I would like to change the title of this blog into something more readable...it's just that Kanji is so cool. I was sitting at my desk about this time yesterday reviewing some new kanji, which usually draws some attention from the teachers around me curious about what I am learning. Discussing the matter with my school's maintenance man is frustrating...I can never get straight answers from him...or from most people in Japan...they love to manuver around questions, makes them seem smart. So I said, "I heard The Japanese Design Sense is so good because Japanese kids have to study the intricacies of Kanji from an early age." Maintenance guy says, "Kanji came originally from depictions of their basic meanings." Ie: the kanji for "eye" actually looks like an eye...that is if you draw it with 5 straight lines and rotate 90 degrees. The conversation continues to the tone of "yeah, yeah, Kanji is really cool, right on Japan!" Kanji, and therefore the Japanese language, is deeply rooted in traditional meanings unlike English where meaning manifests differently at different times and within different groups of people (for the same word). A single word's meaning in English can evolve, whereas in Japan, meaning of individual Kanji stays the same. Big generalization, I can already feel Professor Nussbaum pulling out his red pen on that one. There is something to it though...language and culture are interconnected. Japan is a tradition place. Japan is a very traditional place. This means that the Japanese have a correct form for everything they do, from brushing their teeth to building cars. Japanese have impeccable design sense and are amazingly intelligent when it comes to equations, memorization, and "the way it should be done." Sounds like the exact oposite of a certain place...I won't tell you its name, but I know you know it. If "the Japanese" lack anything it is that flare of pioneering creativity that comes from a lack of tradition...

Nagano Goryu ski resort.
hakuba goryu
Jason, Andy at end of the day at Goryu. Photo courtesy of Kamikurechi.


Whiteout conditions at the top of the mountain

At the top we couldn't see more than 5 meters in front of us, and at one point we came to the edge of a long run we had not yet been down. Eyes fully open, but all you could see was white. We plunged ahead anyway. Almost immediately after I took this photo the cloud lifted enough to see at least another 100 snowboarders in the immediate area that we couldn't previously hear or see.
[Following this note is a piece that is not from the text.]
moved, another matching of the atoms could give far fewer broken and new bonds. New bonds among the surface's own atoms: 20 Ru–Ru. Its own record lists a doubt.", "r²SCAN+rVV10": -4.25, "RPBE": -3.66, "rev-vdW-DF2": -3.99}], "agreement": {"margin": 0.03, "all methods": {"on_each_member's_sign": {"agree": 6, "disagree": 0}, "on_each_pair's_order": {"agree": 10, "disagree": 0, "too_close_to_tell": 5}}, "RPBE against r²SCAN+rVV10": {"on_each_member's_sign": {"agree": 6, "disagree": 0}, "on_each_pair's_order": {"agree": 11, "disagree": 0, "too_close_to_tell": 4}, "mean_difference": 0.577, "mean_absolute_difference_as_percent_of_the_mean_size": 13.9, "mean_absolute_difference_in_changes_between_members_as_percent_of_their_mean_size": 18.8}, "rev-vdW-DF2 against r²SCAN+rVV10": {"on_each_member's_sign": {"agree": 6, "disagree": 0}, "on_each_pair's_order": {"agree": 10, "disagree": 0, "too_close_to_tell": 5}, "mean_difference": 0.233, "mean_absolute_difference_as_percent_of_the_mean_size": 5.6, "mean_absolute_difference_in_changes_between_members_as_percent_of_their_mean_size": 15.5}}}, {"quantity": "the change of the work function, in eV", "methods_and_checks": [{"for": ["1.0 per nm², or 1/8 for each (1×1) cell of the unreconstructed face"], "about": "r²SCAN+rVV10, on the lowest structures that a search on learned potentials and DFT's relaxations found. A mean or a change counts from the starting surface. RPBE and rev-vdW-DF2 are single points on the r²SCAN+rVV10 structures and lattice, and of those only rev-vdW-DF2 has dispersion. The cell keeps the untreated lattice, so a modified layer can be strained. Energies have no zero-point, thermal or spin–orbit terms, and none is a barrier. Against measurements, r²SCAN+rVV10 overbound atoms on metals by a mean 12% of their bonds (28% for halogens), where RPBE erred by 5%, and its shifts of levels were off by 38%. Both missed our marks."}, {"for": ["4.0 per nm², or 1/2 for each (1×1) cell of the unreconstructed face", "8.0 per nm², or 1 for each (1×1) cell of the unreconstructed face", "12.0 per nm², or 3/2 for each (1×1) cell of the unreconstructed face", "16.0 per nm², or 2 for each (1×1) cell of the unreconstructed face", "23.9 per nm², or 3 for each (1×1) cell of the unreconstructed face"], "about": "r²SCAN+rVV10, on the lowest structures that a search on learned potentials and DFT's relaxations found. A mean or a change counts from the starting surface. RPBE and rev-vdW-DF2 are single points on the r²SCAN+rVV10 structures and lattice, and of those only rev-vdW-DF2 has dispersion. The cell keeps the untreated lattice, so a modified layer can be strained. Energies have no zero-point, thermal or spin–orbit terms, and none is a barrier. Against measurements, r²SCAN+rVV10 overbound atoms on metals by a mean 12% of their bonds (28% for halogens), where RPBE erred by 5%, and its shifts of levels were off by 38%. Both missed our marks. A rebuilt layer's shift of levels depends on the structure that its search ended in, which all the methods share. In 42 such layers a second search moved it by a mean 23% (0.23 eV) in r²SCAN+rVV10, and by up to 2 eV, with a change of sign. It moved only one of 30 plain overlayers' shifts."}], "members": [{"member": "1.0 per nm², or 1/8 for each (1×1) cell of the unreconstructed face", "note": "Its own record lists a doubt.", "r²SCAN+rVV10": 0.13, "RPBE": 0.13, "rev-vdW-DF2": 0.14}, {"member": "4.0 per nm², or 1/2 for each (1×1) cell of the unreconstructed face", "note": "Its own record lists a doubt.", "r²SCAN+rVV10": 0.33, "RPBE": 0.36, "rev-vdW-DF2": 0.37}, {"member": "8.0 per nm², or 1 for each (1×1) cell of the unreconstructed face", "note": "Its own record lists a doubt.", "r²SCAN+rVV10": -0.41, "RPBE": -0.33, "rev-vdW-DF2": -0.33}, {"member": "12.0 per nm², or 3/2 for each (1×1) cell of the unreconstructed face", "note": "Its own record lists a doubt.", "r²SCAN+rVV10": 0.36, "RPBE": 0.38, "rev-vdW-DF2": 0.36}, {"member": "16.0 per nm², or 2 for each (1×1) cell of the unreconstructed face", "note": "Its own record lists a doubt.", "r²SCAN+rVV10": 1.14, "RPBE": 1.25, "rev-vdW-DF2": 1.26}, {"member": "23.9 per nm², or 3 for each (1×1) cell of the unreconstructed face", "note": "Its own record lists a doubt.", "r²SCAN+rVV10": 1.57, "RPBE": 1.56, "rev-vdW-DF2": 1.56}], "agreement": {"margin": 0.03, "all methods": {"on_each_member's_sign": {"agree": 6, "disagree": 0}, "on_each_pair's_order": {"agree": 14, "disagree": 0, "too_close_to_tell": 1}}, "RPBE against r²SCAN+rVV10": {"on_each_member's_sign": {"agree": 6, "disagree": 0}, "on_each_pair's_order": {"agree": 14, "disagree": 0, "too_close_to_tell": 1}, "mean_difference": 0.0383, "mean_absolute_difference_as_percent_of_the_mean_size": 6.3, "mean_absolute_difference_in_changes_between_members_as_percent_of_their_mean_size": 6.6}, "rev-vdW-DF2 against r²SCAN+rVV10": {"on_each_member's_sign": {"agree": 6, "disagree": 0}, "on_each_pair's_order": {"agree": 14, "disagree": 0, "too_close_to_tell": 1}, "mean_difference": 0.04, "mean_absolute_difference_as_percent_of_the_mean_size": 6.6, "mean_absolute_difference_in_changes_between_members_as_percent_of_their_mean_size": 7.1}}}, {"quantity": "the energy to take off Ru(g), in eV", "methods_and_checks": ["r²SCAN+rVV10. Each value is one local removal from the lowest structure that a search found, with ligands from within 5 Å. What stays behind was only relaxed, so a value is an upper bound, and can jump by several eV between members with the atom that was within reach and how well its hole heals. All the methods share those structures, so their agreement doesn't make such a jump a trend in etching. None has been checked against a measurement. RPBE and rev-vdW-DF2 are single points on the r²SCAN+rVV10 structures and lattice, and of those only rev-vdW-DF2 has dispersion. The cell keeps the untreated lattice, so a modified layer can be strained. Energies have no zero-point, thermal or spin–orbit terms, and none is a barrier."], "members": [{"member": "1.0 per nm², or 1/8 for each (1×1) cell of the unreconstructed face", "note": "Bonds cut: 6 Al–Ru and 1 Ru–F. Its own record lists a doubt.", "r²SCAN+rVV10": 6.73, "RPBE": 6.06, "rev-vdW-DF2": 7.12}, {"member": "12.0 per nm², or 3/2 for each (1×1) cell of the unreconstructed face", "note": "Bonds cut: 4 Ru–Ru and 1 Ru–F. Its own record lists a doubt.", "r²SCAN+rVV10": 7.65, "RPBE": 6.82, "rev-vdW-DF2": 8.02}, {"member": "16.0 per nm², or 2 for each (1×1) cell of the unreconstructed face", "note": "Bonds cut: 4 Ru–Ru and 1 Ru–F. Its own record lists a doubt.", "r²SCAN+rVV10": 6.74, "RPBE": 5.87, "rev-vdW-DF2": 7.07}, {"member": "23.9 per nm², or 3 for each (1×1) cell of the unreconstructed face", "note": "Bonds cut: 4 Ru–Ru, 2 Al–Ru and 1 Ru–F. Its own record lists a doubt.", "r²SCAN+rVV10": 6.32, "RPBE": 5.57, "rev-vdW-DF2": 6.83}], "agreement": {"margin": 0.03, "all methods": {"on_each_member's_sign": {"agree": 4, "disagree": 0}, "on_each_pair's_order": {"agree": 5, "disagree": 0, "too_close_to_tell": 1}}, "RPBE against r²SCAN+rVV10": {"on_each_member's_sign": {"agree": 4, "disagree": 0}, "on_each_pair's_order": {"agree": 5, "disagree": 0, "too_close_to_tell": 1}, "mean_difference": -0.78, "mean_absolute_difference_as_percent_of_the_mean_size": 11.4, "mean_absolute_difference_in_changes_between_members_as_percent_of_their_mean_size": 17.0}, "rev-vdW-DF2 against r²SCAN+rVV10": {"on_each_member's_sign": {"agree": 4, "disagree": 0}, "on_each_pair's_order": {"agree": 5, "disagree": 0, "too_close_to_tell": 1}, "mean_difference": 0.4, "mean_absolute_difference_as_percent_of_the_mean_size": 5.8, "mean_absolute_difference_in_changes_between_members_as_percent_of_their_mean_size": 14.0}}}, {"quantity": "the energy to take off AlF₃(g), in eV", "methods_and_checks": ["r²SCAN+rVV10. Each value is one local removal from the lowest structure that a search found, with ligands from within 5 Å. What stays behind was only relaxed, so a value is an upper bound, and can jump by several eV between members with the atom that was within reach and how well its hole heals. All the methods share those structures, so their agreement doesn't make such a jump a trend in etching. None has been checked against a measurement. RPBE and rev-vdW-DF2 are single points on the r²SCAN+rVV10 structures and lattice, and of those only rev-vdW-DF2 has dispersion. The cell keeps the untreated lattice, so a modified layer can be strained. Energies have no zero-point, thermal or spin–orbit terms, and none is a barrier."], "members": [{"member": "4.0 per nm², or 1/2 for each (1×1) cell of the unreconstructed face", "note": "Bonds cut: 2 Al–F. It had 3 of its 3 ligands already. Its own record lists a doubt.", "r²SCAN+rVV10": 2.21, "RPBE": 1.12, "rev-vdW-DF2": 1.86}, {"member": "8.0 per nm², or 1 for each (1×1) cell of the unreconstructed face", "note": "Bonds cut: 3 Al–F and 2 Al–Ru. It had 3 of its 3 ligands already. Its own record lists a doubt.", "r²SCAN+rVV10": 4.22, "RPBE": 2.89, "rev-vdW-DF2": 3.76}, {"member": "12.0 per nm², or 3/2 for each (1×1) cell of the unreconstructed face", "note": "Bonds cut: 3 Al–F, 1 Ru–F and 2 Al–Ru. It had 3 of its 3 ligands already. Its own record lists a doubt.", "r²SCAN+rVV10": 3.64, "RPBE": 1.99, "rev-vdW-DF2": 3.16}, {"member": "16.0 per nm², or 2 for each (1×1) cell of the unreconstructed face", "note": "Bonds cut: 2 Al–F. It had 3 of its 3 ligands already. Its own record lists a doubt.", "r²SCAN+rVV10": 2.88, "RPBE": 1.7, "rev-vdW-DF2": 2.35}, {"member": "23.9 per nm², or 3 for each (1×1) cell of the unreconstructed face", "note": "Bonds cut: 3 Al–F and 1 Ru–F. It had 3 of its 3 ligands already. Its own record lists a doubt.", "r²SCAN+rVV10": 3.53, "RPBE": 1.67, "rev-vdW-DF2": 2.87}], "agreement": {"margin": 0.03, "all methods": {"on_each_member's_sign": {"agree": 5, "disagree": 0}, "on_each_pair's_order": {"agree": 9, "disagree": 0, "too_close_to_tell": 1}}, "RPBE against r²SCAN+rVV10": {"on_each_member's_sign": {"agree": 5, "disagree": 0}, "on_each_pair's_order": {"agree": 9, "disagree": 0, "too_close_to_tell": 1}, "mean_difference": -1.42, "mean_absolute_difference_as_percent_of_the_mean_size": 43.1, "mean_absolute_difference_in_changes_between_members_as_percent_of_their_mean_size": 42.1}, "rev-vdW-DF2 against r²SCAN+rVV10": {"on_each_member's_sign": {"agree": 5, "disagree": 0}, "on_each_pair's_order": {"agree": 10, "disagree": 0}, "mean_difference": -0.496, "mean_absolute_difference_as_percent_of_the_mean_size": 15.0, "mean_absolute_difference_in_changes_between_members_as_percent_of_their_mean_size": 14.4}}}, {"quantity": "the energy to take off RuF₅(g), in eV", "methods_and_checks": ["r²SCAN+rVV10. Each value is one local removal from the lowest structure that a search found, with ligands from within 5 Å. What stays behind was only relaxed, so a value is an upper bound, and can jump by several eV between members with the atom that was within reach and how well its hole heals. All the methods share those structures, so their agreement doesn't make such a jump a trend in etching. None has been checked against a measurement. RPBE and rev-vdW-DF2 are single points on the r²SCAN+rVV10 structures and lattice, and of those only rev-vdW-DF2 has dispersion. The cell keeps the untreated lattice, so a modified layer can be strained. Energies have no zero-point, thermal or spin–orbit terms, and none is a barrier."], "members": [{"member": "8.0 per nm², or 1 for each (1×1) cell of the unreconstructed face", "note": "Bonds cut: 10 Al–F, 4 Ru–Ru and 2 Al–Ru. It had none of its 5 ligands, and took 5 from other atoms. Its own record lists a doubt.", "r²SCAN+rVV10": 14.32, "RPBE": 12.41, "rev-vdW-DF2": 14.16}, {"member": "12.0 per nm², or 3/2 for each (1×1) cell of the unreconstructed face", "note": "Bonds cut: 6 Al–F, 3 Ru–F, 6 Al–Ru and 3 Ru–Ru. It had none of its 5 ligands, and took 5 from other atoms. Its own record lists a doubt.", "r²SCAN+rVV10": 14.28, "RPBE": 11.94, "rev-vdW-DF2": 13.75}, {"member": "16.0 per nm², or 2 for each (1×1) cell of the unreconstructed face", "note": "Bonds cut: 4 Ru–Ru, 6 Al–F and 1 Ru–F. It had none of its 5 ligands, and took 5 from other atoms. Its own record lists a doubt.", "r²SCAN+rVV10": 12.09, "RPBE": 10.09, "rev-vdW-DF2": 11.58}, {"member": "23.9 per nm², or 3 for each (1×1) cell of the unreconstructed face", "note": "Bonds cut: 5 Ru–Ru, 3 Ru–F and 7 Al–F. It had 1 of its 5 ligands, and took 4 from other atoms. Its own record lists a doubt.", "r²SCAN+rVV10": 12.35, "RPBE": 9.29, "rev-vdW-DF2": 11.61}], "agreement": {"margin": 0.03, "all methods": {"on_each_member's_sign": {"agree": 4, "disagree": 0}, "on_each_pair's_order": {"agree": 5, "disagree": 1}}, "RPBE against r²SCAN+rVV10": {"on_each_member's_sign": {"agree": 4, "disagree": 0}, "on_each_pair's_order": {"agree": 5, "disagree": 1}, "mean_difference": -2.33, "mean_absolute_difference_as_percent_of_the_mean_size": 17.6,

I preferred to be in the cloud.

February 11th was a national holiday, the perfect chance to gather together at the dojo, go for a hike up to a frozen waterfall, and have a short practice in the cold.


Jason and Andy at "Kankeiko"..."Cold practice."

Yes, it was cold. No, we were not wearing shoes (at least in this photo).

It's March now, the 3rd month of 2005, so look for some posts soon, such as: "The 15" Rims" (I get to put on the real wheels meant for the Works once it stops snowing). "Spring Break" (Okinawa???). And hopefully not "Broken Rib" (which could happen for a number of reasons...a dirrect hit by Jason in Karate, getting all excited and overconfident on the ski slopes, or even just by having a severe cough). Stay well.